First, an obvious point is that the linear properties of the Lebesgue integral become less apparent. In Lebesgue integration, a significant amount of space is devoted to proving that: \[ \int_a^b f(x)dx + \int_a^b g(x)dx=\int_a^b [f(x)+g(x)]dx \] While in Riemann integration, this is almost obviously true. This might be one of the reasons why Riemann integration is always used to define integration when first learning calculus—it's intuitive.
Furthermore, there are some insurmountable shortcomings. Using the Dirichlet function as inspiration, it is easy to construct examples that are Riemann non-integrable but Lebesgue integrable. Is there a reverse case? The answer is yes!
We can find the problem in the "countable partitioning" of Lebesgue integration mentioned earlier. Lebesgue integration immediately allows countably many intervals to approximate and then calculates the sum of the function over these countably many intervals. Since it directly uses countable partitioning and then sums them up without a specific order, this summation process does not consider order. We know that a series for which the order of summation does not matter is what we call an absolutely convergent series. Thus, we can sense that Lebesgue integration must be absolutely convergent (in the sense of Riemann integration).
However, many practical integrals are not absolutely convergent. For example, the integral: \[ \int_{-\infty}^{+\infty} \frac{\sin x}{x}dx \] is only conditionally convergent, not absolutely convergent. Therefore, in the sense of Lebesgue integration, it is not integrable! As for Riemann integration, interpreting it as: \[ \lim_{N\to\infty}\int_{-N}^{+N} \frac{\sin x}{x}dx \] yields a meaningful result. This feels somewhat ironic. "Countable partitioning" was originally introduced to improve upon the weaknesses of Riemann integration, but here, it becomes its own weakness. It seems that "extremes turn into their opposites," and there is no universal solution. Please look at the following example.

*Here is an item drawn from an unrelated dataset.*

First-principles data

Cr₂In (I4/mmm) by PET-OMat-S (machine-learned potential) (remark: without LO-TO splitting) => highest Γ-point phonon frequency 280 cm-1
Ga₃AlSb₄ (Amm2), +1.2% strain applied along the [001] axis by PET-OMAD-S (machine-learned potential) (remark: without LO-TO splitting) => highest Γ-point phonon frequency 316 cm-1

Let's talk about probability theory and consider the following question:
If you randomly pick a number from the natural numbers, what is the probability of picking 1?

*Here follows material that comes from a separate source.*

formula & symmetry & functional & remark & formation energy from the elements [eV atom⁻¹] & observed \\
\hline
LuY$_{2}$Fr$_{3}$S$_{6}$ & C2/m, monoclinic & PET-MAD-S 1.6+D3(BJ) (machine-learned potential) & - & -2.13 & - \\
Ir$_{2}$Ba$_{2}$BGe$_{2}$ & C2/m, monoclinic & r2SCAN+SOC & doubtful: it includes the strain energy of another functional's geometry & -0.71 & - \\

Obviously 0? Our intuition says 0, but according to the modern axiomatic definition, this probability does not exist!! You cannot define this probability!!
Let's look at the axiomatic definition of probability:
For every event A, if the function P(A) satisfies the following conditions, then P(A) is the probability of A: 1. Non-negativity: P(A) is non-negative; 2. Normality: For the certain event S, P(S) = 1; 3. Countable additivity: The probability of the union of mutually exclusive events is the sum of the probabilities of each event.
The first two points aren't the issue; the key is the third point: countable additivity! If we believe the probability of picking 1 is 0, then the probability of picking 2 is also 0, and the probability of picking any specific natural number is 0. Since the sum of countably many 0s is still 0, the probability of picking a natural number from the set of natural numbers would be 0 rather than 1! In other words, countable additivity is not satisfied.
From this point of view, it seems one cannot talk about probability on a countable set. So, those mathematicians in the branch of number theory called "probabilistic number theory" are just talking nonsense... is that really the case?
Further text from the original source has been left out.